- [How to complete this task]: Extract each line holding the word "modulus" from the entries.

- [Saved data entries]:
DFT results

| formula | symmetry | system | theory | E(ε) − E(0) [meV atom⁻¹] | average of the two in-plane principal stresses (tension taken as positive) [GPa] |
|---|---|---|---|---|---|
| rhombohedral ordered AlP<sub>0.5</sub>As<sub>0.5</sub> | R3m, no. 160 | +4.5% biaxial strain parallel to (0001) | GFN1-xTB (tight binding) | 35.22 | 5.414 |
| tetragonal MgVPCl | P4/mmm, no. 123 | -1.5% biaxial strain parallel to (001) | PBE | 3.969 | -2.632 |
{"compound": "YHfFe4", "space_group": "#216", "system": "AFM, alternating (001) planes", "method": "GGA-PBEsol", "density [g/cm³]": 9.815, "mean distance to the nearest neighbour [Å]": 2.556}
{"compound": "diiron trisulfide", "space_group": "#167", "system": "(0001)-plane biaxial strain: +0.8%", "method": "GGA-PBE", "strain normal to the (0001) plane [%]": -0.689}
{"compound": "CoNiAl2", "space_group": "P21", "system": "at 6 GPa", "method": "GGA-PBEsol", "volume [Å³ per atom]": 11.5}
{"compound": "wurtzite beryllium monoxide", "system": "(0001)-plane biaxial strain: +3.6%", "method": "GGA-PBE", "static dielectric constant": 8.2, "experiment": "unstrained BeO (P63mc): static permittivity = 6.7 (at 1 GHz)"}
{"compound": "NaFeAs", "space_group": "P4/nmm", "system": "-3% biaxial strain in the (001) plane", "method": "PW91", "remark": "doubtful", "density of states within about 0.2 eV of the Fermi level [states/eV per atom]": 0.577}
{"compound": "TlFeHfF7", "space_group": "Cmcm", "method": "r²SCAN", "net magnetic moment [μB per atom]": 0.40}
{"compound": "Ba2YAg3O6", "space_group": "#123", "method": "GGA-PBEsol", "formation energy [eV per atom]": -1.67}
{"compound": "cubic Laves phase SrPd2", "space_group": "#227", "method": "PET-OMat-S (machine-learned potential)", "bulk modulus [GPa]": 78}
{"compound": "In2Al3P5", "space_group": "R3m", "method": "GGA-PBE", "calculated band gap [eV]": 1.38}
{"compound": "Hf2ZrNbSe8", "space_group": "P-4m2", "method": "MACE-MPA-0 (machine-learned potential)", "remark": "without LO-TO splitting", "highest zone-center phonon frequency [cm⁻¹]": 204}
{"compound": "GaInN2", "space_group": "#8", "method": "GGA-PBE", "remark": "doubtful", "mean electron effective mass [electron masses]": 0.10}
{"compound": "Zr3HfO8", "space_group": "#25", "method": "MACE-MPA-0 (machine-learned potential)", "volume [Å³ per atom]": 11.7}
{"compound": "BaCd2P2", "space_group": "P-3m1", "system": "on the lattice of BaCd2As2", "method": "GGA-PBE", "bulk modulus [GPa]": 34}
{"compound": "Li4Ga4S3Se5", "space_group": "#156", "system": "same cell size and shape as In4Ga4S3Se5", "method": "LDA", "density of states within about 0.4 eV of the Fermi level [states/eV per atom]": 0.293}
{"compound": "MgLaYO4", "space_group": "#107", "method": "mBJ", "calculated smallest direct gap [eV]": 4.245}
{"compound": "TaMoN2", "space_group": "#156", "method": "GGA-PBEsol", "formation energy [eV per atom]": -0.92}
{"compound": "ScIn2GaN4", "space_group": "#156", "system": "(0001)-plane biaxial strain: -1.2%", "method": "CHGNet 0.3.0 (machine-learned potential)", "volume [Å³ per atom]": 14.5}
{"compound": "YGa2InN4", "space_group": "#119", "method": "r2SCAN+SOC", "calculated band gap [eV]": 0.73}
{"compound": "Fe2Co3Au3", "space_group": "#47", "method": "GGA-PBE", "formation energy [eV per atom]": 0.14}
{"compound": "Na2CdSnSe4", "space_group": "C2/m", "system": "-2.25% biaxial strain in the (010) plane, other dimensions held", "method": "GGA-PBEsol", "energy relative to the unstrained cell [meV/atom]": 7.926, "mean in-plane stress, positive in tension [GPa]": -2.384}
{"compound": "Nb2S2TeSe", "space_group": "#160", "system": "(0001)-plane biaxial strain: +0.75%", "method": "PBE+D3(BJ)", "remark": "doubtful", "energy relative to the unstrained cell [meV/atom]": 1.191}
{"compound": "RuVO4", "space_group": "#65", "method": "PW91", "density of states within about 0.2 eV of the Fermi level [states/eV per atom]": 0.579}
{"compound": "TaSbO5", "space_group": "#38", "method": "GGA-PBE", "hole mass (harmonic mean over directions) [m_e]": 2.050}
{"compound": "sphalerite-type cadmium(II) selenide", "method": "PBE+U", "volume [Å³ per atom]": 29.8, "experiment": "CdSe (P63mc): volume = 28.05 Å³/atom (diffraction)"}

- [Solved problem]:
{"compound": "cubic Laves phase SrPd2", "space_group": "#227", "method": "PET-OMat-S (machine-learned potential)", "bulk modulus [GPa]": 78}
{"compound": "BaCd2P2", "space_group": "P-3m1", "system": "on the lattice of BaCd2As2", "method": "GGA-PBE", "bulk modulus [GPa]": 34}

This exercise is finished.